New revision of my Exif library (v0.9.8a)

2009 October 19
by CR

It’s taken a while, but I’ve just completed another revision of my MPL’ed Exif reader/writer code, Exif being the standard format for JPEG metadata (see here). The biggest new feature in terms of effort spent is much better XMP support – the default behaviour is now to update the equivalent XMP property whenever an Exif tag value is changed, though only when the former already exists. If you want, you can get the behaviour of Vista’s (and quite possibly Windows 7’s) Windows Explorer instead, which is to always create an XMP value whenever an Exif one is set, with a single property change – set XMPWritePolicy to xwAlwaysUpdate.

In terms of actual usefulness though, possibly a bigger change is the fact that by default, MakerNote tag data are now always written out to their original location. Unlike implementing proper XMP support, which was a right drag, this turned out to be pretty straightforward. Other than that, I’ve also fixed some bugs and fiddled around with some of the lower level code a bit – in particular, where I had previously assumed the ExifImageWidth and ExifImageHeight tags would always have longword values, I now support word-sized ones too. Moreover, the ‘correct’ positions of the JFIF, Exif and XMP segments are now enforced by TExifData.SaveToJPEG, any comment segments (for example) being moved below.
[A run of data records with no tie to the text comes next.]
ML estimates for real and hypothetical materials (not first-principles results).

crystal; symmetry; system; method; remark; result
C8H10CoN4O6Se2; P-1; -; ML-r²SCAN+rVV10; -; predicted band gap 1.5 eV
In0.3125Al0.5Ga0.1875N–In0.1875Al0.4375Ga0.375N heterointerface on Mg0.125Zn0.875O(10−10); -; -; ML-HSE06 + SOC; this method failed a lab check; VBM of the first layer relative to the second layer 0.0 eV
Cu2SnTaTe5; C2221; -; ML-r²SCAN+rVV10; -; modulus of rigidity (G) 16 GPa
PrSiI; P-3m1; (0001) facet; ML-r²SCAN+rVV10; -; surface energy per unit area 0.1 J/m^2
TiH3Se2; P4/nmm; -; ML-vdW-DF3-opt2; -; predicted band gap 0.0 eV
Pu6Mn2InIr4Rh2; R-3m; -; ML-r²SCAN; -; formation enthalpy -0.6 eV atom⁻¹
I4/mcm Hf2Si(211) on P63/mmc InGaO3(10-12); -; -; ML-r²SCAN+rVV10 with HSE06 band edges; this method failed a lab check; Ec − EF at the interface -0.3 eV
AlCl3; Cmcm; (111) surface, from the bulk band edges; ML-HSE06; -; E_vac − E_VBM 9.0 eV
YPt2 on Si(110); -; -; ML-r²SCAN; -; interfacial energy per unit area (γ_int) 0.0 J/m^2
amorphous Ti0.63Bi0.37O1.81; -; -; ML-r²SCAN+rVV10; a learned potential made the glass; mass density (ρ) 6.1 g cm⁻³
Ti4TaC3N2; I4/mmm; (110) facet; ML-r²SCAN; -; work function φ 3.4 eV
Rb2NiTeO6; P-3m1; -; ML-r²SCAN; without LO-TO splitting; maximum zone-center phonon frequency (no LO-TO splitting) 709 1/cm
Zn2HgGeSe3; P3m1; (0001) surface; ML-r²SCAN; -; surface energy per unit area 0.2 J/m^2
MnPd3; I4/mmm; (112) facet; ML-r²SCAN; -; surface energy per unit area 1.6 J/m^2
CsLiUS3; Cmcm; -; ML-HSE06; -; predicted band gap 2.6 eV
GdAgCr2O8; I-4m2; 300 K; ML-r²SCAN; -; isotope-pure lattice thermal conductivity (LTC) 1.9 W/(m K)
Er3CuSnS7; P63; N on S's site; ML-HSE06; "further charges may be stable; 4f levels left out"; (−1/0) CTL above the VBM 0.7 eV
AgIn3P2Se2; P-4m2; Sb on P's site; ML-HSE06; further charges may be stable; (−1/0) CTL above the VBM 1.3 eV
Y7LuFe8O24; R-3c; -; ML-r²SCAN+U; -; formation enthalpy -2.8 eV atom⁻¹
Pm-3m FeCo (110)/Fddd SrN6 (011) interface; -; -; ML-r²SCAN+rVV10; this method failed a lab check; ideal work of separation 1.2 J/m^2
Ag2BiAsTe4; P4/mmm; -; ML-PBEsol; -; formation enthalpy 0.0 eV atom⁻¹
NiSi on an AlGaAs2 (001) substrate; -; -; ML-r²SCAN; -; interfacial energy per unit area (γ_int) 1.4 J/m^2
Cs3NbTe4; I-4m2; -; ML-r²SCAN+rVV10; -; effective hole mass 1.2 m_0
ordered Cd0.5Zn0.5Cl2; I41cd; (100) facet; ML-r²SCAN; -; E_vac − E_VBM 7.7 eV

Values estimated by a neural network for possibly hypothetical materials (not first-principles results)

Calculations on a film of Ca<sub>5</sub>Si<sub>3</sub> on InGaAs<sub>2</sub> (110) with ML-r2SCAN meta-GGA yield an interface energy of -0.71 J/m². Calculations on a film of MoN on GaP (001) with ML-r2SCAN meta-GGA yield an interface energy of -2.08 J/m². Calculations on ScPd3 on ZnO(0001) with ML-r2SCAN meta-GGA yield an interface energy of -1.29 J/m². Calculations on Ni2In on ZnTe(110) with ML-r2SCAN meta-GGA yield an interface energy of 0.49 J/m². With ML-r2SCAN meta-GGA, we obtain for Cd on AlGaSb2(001) an interface energy of 0.44 J/m². Calculations on Ni5Ga3 on diamond(110) with ML-r2SCAN meta-GGA yield an interface energy of 4.01 J/m². Calculations on ScP on GaN(0001) with ML-r2SCAN meta-GGA yield an interface energy of 0.79 J/m². Calculations on ZrRuSi on InAs(110) with ML-r2SCAN meta-GGA yield an interface energy of 0.77 J/m². Calculations on a film of VPt on ZnSe (110) with ML-r2SCAN meta-GGA yield an interface energy of 1.25 J/m². With ML-r2SCAN meta-GGA, we obtain for a film of Co<sub>2</sub>Si on 3C-SiC (001) an interface energy of 1.99 J/m². Calculations on a film of Mg<sub>2</sub>Y on BeTe (001) with ML-r2SCAN meta-GGA yield an interface energy of -0.75 J/m². With ML-r2SCAN meta-GGA, we obtain for a film of TiOs on 4H-SiC (0001) an interface energy of 2.53 J/m². Calculations on TaS2 on BAs(001) with ML-r2SCAN meta-GGA yield an interface energy of 0.52 J/m². Calculations on a film of FeCo<sub>2</sub>Si on GaSb (001) with ML-r2SCAN meta-GGA yield an interface energy of 2.06 J/m². With ML-r2SCAN meta-GGA, we obtain for a film of LaRh<sub>3</sub> on ZnTe (110) an interface energy of -0.40 J/m². Calculations on a film of PtTe on Si (001), with segregated Ge with ML-r2SCAN meta-GGA yield an interface energy of 0.31 J/m². Calculations on a film of Be<sub>2</sub>Fe on InAs (001) with ML-r2SCAN meta-GGA yield an interface energy of 1.73 J/m². With ML-r2SCAN meta-GGA, we obtain for V2H on GaAs(001) an interface energy of 0.84 J/m². With ML-r2SCAN meta-GGA, we obtain for MoIr on ZnSe(110) an interface energy of 1.72 J/m². With ML-r2SCAN meta-GGA, we obtain for a film of ScAs on O-terminated diamond (001) an interface energy of -3.93 J/m². Calculations on VNi2 on SiGe(110) with ML-r2SCAN meta-GGA yield an interface energy of 0.19 J/m². Calculations on a film of NbB<sub>2</sub> on In<sub>2</sub>AsP (001) with ML-r2SCAN meta-GGA yield an interface energy of 1.19 J/m². Calculations on a film of W on CdS (10-10) with ML-r2SCAN meta-GGA yield an interface energy of 1.57 J/m². With ML-r2SCAN meta-GGA, we obtain for a film of VB on CdSe (0001) an interface energy of 1.83 J/m².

Estimates, from a fitted model

# ML-estimated band gap [eV]; ML-estimated thermal conductivity [W/(m K)]; ML-estimated formation enthalpy [eV per atom]; ML-estimated modulus of rigidity [GPa]; ML-estimated Young's modulus [GPa]
AgCd0.6Hg0.4AsS3 (space group C2/c), 1.97 0.396 -0.28 15 39
K6TaNb3S25, 1.95 1.03 -0.9 11 28
Sn₀.₄₃Ca₀.₅₇Se, 1.21 1.02 -1.4 25 63
CdClBr, 5.03 1.28 -1.2 11 27
ZnTe0.95Se0.05, 2.21 7.6 -0.62 24 62
HfSeO, 2.48 4.17 -2.7 56 140
Ga₁.₆₅K₀.₄Se₂.₆, 2.64 1.11 -0.9 16 43
Ag₂CdSiTe₄, 1.43 0.57 -0.21 15 39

As2AgPSe4 in I-4, no. 82 / ML-r²SCAN+rVV10 shifted to the HSE06 gap / refractive index extrapolated to infinite wavelength: 3.0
Learned estimates of DFT results for real and hypothetical materials:

## AuV₃N in No. 221
ML-GGA-PBEsol results
bulk elastic modulus: 239 GPa

## Hg₃Cd₃La₂P₃H₄I₅ in No. 51
ML-r²SCAN+rVV10 results
modulus of rigidity (G): 11.8 GPa

## face-centered cubic Pd, single selenium impurity atom
ML-r2SCAN meta-GGA results
heat of solution ΔH_sol from the pure element: -0.06 eV

## NiBiO₂ in No. 123, neutral V_Bi, bismuth-rich environment
ML-r²SCAN+U results
energy of formation: 0.35 eV

## amorphous Ta43Zr44Si13 oxide
ML-r²SCAN+rVV10 results
remark: a learned potential made the glass
E_form: -3.27 eV atom⁻¹

## Ir₄TaMg₃ in No. 229
ML-r2SCAN meta-GGA results
formation enthalpy: -0.62 eV atom⁻¹

## In₀.₄₃₇₅Al₀.₃₇₅Ga₀.₁₈₇₅P/In₀.₁₂₅Ga₀.₈₇₅As₀.₇₅Sb₀.₂₅ heterostructure, coherently strained to (001)-oriented GaAs
ML-HSE06+SOC results
remark: this method failed a lab check
band offset CBM(In₀.₁₂₅Ga₀.₈₇₅As₀.₇₅Sb₀.₂₅) − CBM(In₀.₄₃₇₅Al₀.₃₇₅Ga₀.₁₈₇₅P): -0.24 eV

## Cr₃Hg₂O₈ in No. 2
ML-r²SCAN+U results
hole mass: 2.76 mₑ

## PbWO₄(101) covered by CuPd(110)
ML-r²SCAN+rVV10 with HSE06 band edges results
n-type barrier height: 2.25 eV

## amorphous Sm₂Sn₂O₇/Ge interface
ML-r²SCAN with hybrid band edges results
remark: a learned potential made the glass; this method failed a lab check; 4f levels left out
electron tunneling barrier: 0.80 eV

## ReB₂(10−10) covered by Pd(111)
ML-r²SCAN+rVV10 results
remark: this method failed a lab check
work of separation: 4.72 J m-2

## InAgO2 in Pbca, (011) surface
ML-r2SCAN meta-GGA results
E_vac − E_VBM: 5.55 eV

## interface between Cr₃Ta and amorphous Al₂O₃
ML-r2SCAN meta-GGA results
remark: a learned potential made the glass; this method failed a lab check
effective work function (EWF): 3.98 eV

## Ca₂Si₅N₈ in No. 31
ML-r²SCAN+rVV10 results
bulk elastic modulus: 166 GPa

## YP₅ in No. 11, V_Y migration, ion charge: 3, path: the easiest
ML-HSE06 on a learned potential's paths results
diffusion energy barrier: 1.71 eV

## GdTeI in No. 62, (101) slab
ML-r²SCAN+D4 results
E_vac − E_VBM: 5.74 eV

Zn<sub>5</sub>Zr<sub>3</sub> (space group P4/mmm, tetragonal) was studied in ML-r²SCAN, where its predicted band gap equals 0.00 eV. B<sub>2</sub>Sn<sub>3</sub>W (space group Cmmm, orthorhombic) was studied in ML-PBEsol, where its predicted band gap equals 0.00 eV.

{"formula": "RuMg23La6 (110) surface", "sg": "Fm-3m, #225", "xc": "ML-DFT-r2SCAN", "surface energy [J/m²]": 0.87}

That said, looking at the CodeCentral stats, it seems quite a few people have downloaded earlier revisions of the code, which makes me think – it could do with a better name! Unfortunately, the most obvious one (dExif) has already been taken. So, any ideas..?

Update 1 (19/10/09): in the hours since I first posted this, I’ve slightly amended the original ZIP to avoid some D2009 issues — the current version of CCR.Exif.pas is thus 0.9.8a.

Update 2 (29/10/09): I’ve also now slightly amended CCR.Exif.XMPUtils.pas. Like CCR.Exif.pas, it now stands at version 0.9.8a.